The average rating for the first six matches of the fifth edition of the IPL has hit an all-time low, scoring weaker than last year‘s which had taken place immediately after a long-drawn World Cup at home that India went on to win. TAM data shows that the average rating stood at 3.76 TVR, a big drop from the 4.63 TVR that the event garnered last year. The third edition of the event had done even better with average rating of 4.99 TVR.

Making matters worse for Max is the fact that the overall reach too has seen a 10 per cent drop to 90 million from 101 million last year. If the ratings continue their downward spiral, it will have huge implications for Max in particular as it had to make do with unsold inventory and lesser sponsors for this season. The channel had made Rs 9 billion in revenues from last season‘s IPL in spite of average viewership for the tournament falling even as the overall reach increased.

The drop in ratings will certainly put pressure on Max. As it has sold just 65-70 per cent of its commercial time.However, MSM president network sales, licensing and telephony Rohit Gupta says that it is still early for an analysis. "We need to give it another week. We are doing deals."

Industry experts point out that the main reasons for the drop in ratings are Team India‘s disastrous performance in England and Australia followed by lackluster showing in the four nation Asia Cup with the win over Pakistan being the only talking point coupled with one-sided matches in the IPL.

The mood in the market is that while there were no sky high expectations from the IPL this year, in the same breath it wasn‘t expected to do this bad.

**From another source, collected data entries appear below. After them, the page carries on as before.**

Computed values

formula & space group & method & result \\
\hline
Al2ZrTe6 & Pm & r2SCAN+D4 & calculated density 4.90 g/cc; decomposition energy (negative if stable) 112 meV atom⁻¹; electronic density of states at the Fermi level N(EF) 0.26 per eV per atom \\
IrIn & P63/mmc & PBE & magnetic moment per atom 0.00 μB per atom \\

DFT results

Formula & Space group & Theory & Result \\
\hline
SrAgGa6 & P4/mmm & r2SCAN & interband ε$_2$ at 0.5 eV 71; interband ε$_2$ at 0.75 eV 40; interband ε$_2$ at 1 eV 32; interband ε$_2$ at 1.25 eV 30; interband ε$_2$ at 1.5 eV 23; interband ε$_2$ at 2 eV 21 \\
Ti$_2$Ni$_4$GaAl & #164 & r2SCAN & interband ε$_2$ at 0.5 eV 17; interband ε$_2$ at 0.75 eV 20; interband ε$_2$ at 1 eV 32; interband ε$_2$ at 1.25 eV 17; interband ε$_2$ at 1.5 eV 15; interband ε$_2$ at 2 eV 29 \\
ZrAlGe & #63 & r2SCAN & interband ε$_2$ at 3 eV 20; interband ε$_2$ at 5 eV 13 \\
Ti$_3$Ni$_2$RhGa$_3$ & #189 & r2SCAN & interband ε$_2$ at 3 eV 18; interband ε$_2$ at 5 eV 8.6 \\
Ti$_3$Ni$_3$GeSi$_2$ & #189 & r2SCAN & interband ε$_2$ at 0.5 eV 39; interband ε$_2$ at 0.75 eV 32; interband ε$_2$ at 1 eV 32; interband ε$_2$ at 1.25 eV 31; interband ε$_2$ at 1.5 eV 26; interband ε$_2$ at 2 eV 20 \\
Y$_4$SiS$_3$ & #139 & r2SCAN & interband ε$_2$ at 0.5 eV 18; interband ε$_2$ at 0.75 eV 9.3; interband ε$_2$ at 1 eV 4.9; interband ε$_2$ at 1.25 eV 2.8; interband ε$_2$ at 1.5 eV 3.6; interband ε$_2$ at 2 eV 5.7 \\
HfZrCTe & #187 & r2SCAN & interband ε$_2$ at 0.5 eV 41; interband ε$_2$ at 0.75 eV 36; interband ε$_2$ at 1 eV 29; interband ε$_2$ at 1.25 eV 26; interband ε$_2$ at 1.5 eV 21; interband ε$_2$ at 2 eV 13 \\
TiNiH$_3$ & #63 & r2SCAN & interband ε$_2$ at 3 eV 8.5; interband ε$_2$ at 5 eV 5.7 \\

Computed values

According to r2SCAN, the (11-1) surface of Zn20Al19Sb3As20S18 (Cm) has a surface energy σ of 0.69 J/m2. According to r2SCAN, the (110) surface of orthorhombic Na3MnO4 (Pmn2_1, No. 31) has a surface energy σ of 0.40 J/m2. At the r2SCAN level, the (001) surface of orthorhombic ScTiNiSi2 (Pmmn, No. 59) (NM calculation) shows a surface energy σ of 1.96 J/m2. According to r²SCAN+rVV10, the (230) surface of MgIn2SnN4 (Pmn21) has a surface energy σ of 1.75 J/m2. At the r2SCAN level, the (201) surface of orthorhombic WPtSi4 (Cmce, No. 64) shows a surface energy σ of 1.31 J/m2. According to r2SCAN, the (211) surface of cubic Ba4Sr4Zn4TaW3O24 (P-43m, No. 215) has a surface energy σ of 1.04 J/m2. At the r²SCAN+rVV10 level, the (101) surface of tetragonal Al2GeTe (I-42d, No. 122) (remark: may be polar) shows a surface energy σ of 0.90 J/m2. At the r2SCAN level, the (110) surface of Ti7Ge16OsO48 (P2) shows a surface energy σ of 0.72 J/m2. According to r2SCAN, the (001) surface of monoclinic Zn20Al19As18P3S20 (Cm, No. 8) (remark: may be polar) has a surface energy σ of 0.85 J/m2. According to r²SCAN+rVV10, the (111) surface of monoclinic Ir4Si3As2Te3 (C2, No. 5) (remark: may be polar) has a surface energy σ of 1.43 J/m2. At the r2SCAN level, the (131) surface of orthorhombic La4Ni3O10 (Cmce, No. 64) shows a surface energy σ of 1.32 J/m2. According to r2SCAN, the (010) surface of orthorhombic Li3Ti3Nb5Co8Si8 (Amm2, No. 38) (NM calculation) has a surface energy σ of 2.82 J/m2.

Percept Jt MD Shailendra Singh reasons that the positioning of the IPL as a "youth" league has gone for a toss what with retired players Adam Gilchrist and Rahul Dravid taking centrestage.

"The IPL has become a veteran league with so many retired players playing in the tournament. The franchises should have promoted the youth faces. The whole purpose of the IPL will be defeated if the youth is not given due recognition," he avers.

GroupM ESP managing partner Hiren Pandit does not agree that the IPL has lost its youth value. He believes that the lack of competitiveness is driving away interest. The Indian team‘s pathetic form also contributed to the low interest.

Pandit, though, cautions against writing off the IPL as the data is just for the first six matches. "I think it‘s too early to comment, let‘s wait for some more matches. But, yes, the ratings have gone down due to lack of good performance from players and the Indian team‘s performance in the recent tours," he says.

He is also hopeful that a couple of good performances will lift the mood among fans. A case in point is last year‘s IPL when Chris Gayle took the IPL by storm with his ruthless knocks. Gayle, who remained unsold during the auction, was taken as a replacement player by Royal Challengers Bangalore, which turned out to be a game changer.

Singh feels that the franchises should do more activity round the year to engage fans and the emphasis should be on the sport rather than entertainment. He is quick to add that the right dosage of entertainment is also needed.

Maxus and Motivator South Asia MD Ajit Varghese says though the drop in ratings is a concern, advertisers at the same time will get a value out of their marketing investment‘s since a rating of 3.76 is not that bad either. He also contends that advertisers who have taken on-air sponsorship this year will gain more as the number of advertisers is less which will result in less clutter.

"We never had high expectations from the IPL this season as ratings have taken a hit due to Indian team‘s (bad) performance. However the drop in ratings remain a concern," Varghese adds. "Different advertisers have different objectives to get on to the IPL bandwagon. Some might want to use it to launch products, while others do it for impact. Some also might do it to strengthen their leadership position."

A sports marketing expert feels that one reason for lower ratings is a lack of close match endings. "Glamour also is important as the IPL has always been sold as an entertainment property. The fact that ‘Houseful‘ did well at the box office shows that people are not interrupting their schedule to watch matches," the executive says.

Pandit, however, has a contrarian view. "I don‘t think that (glamour) it will do any wonders for the IPL because at the end of the day it is about the sport, which in itself is an entertainment proposition."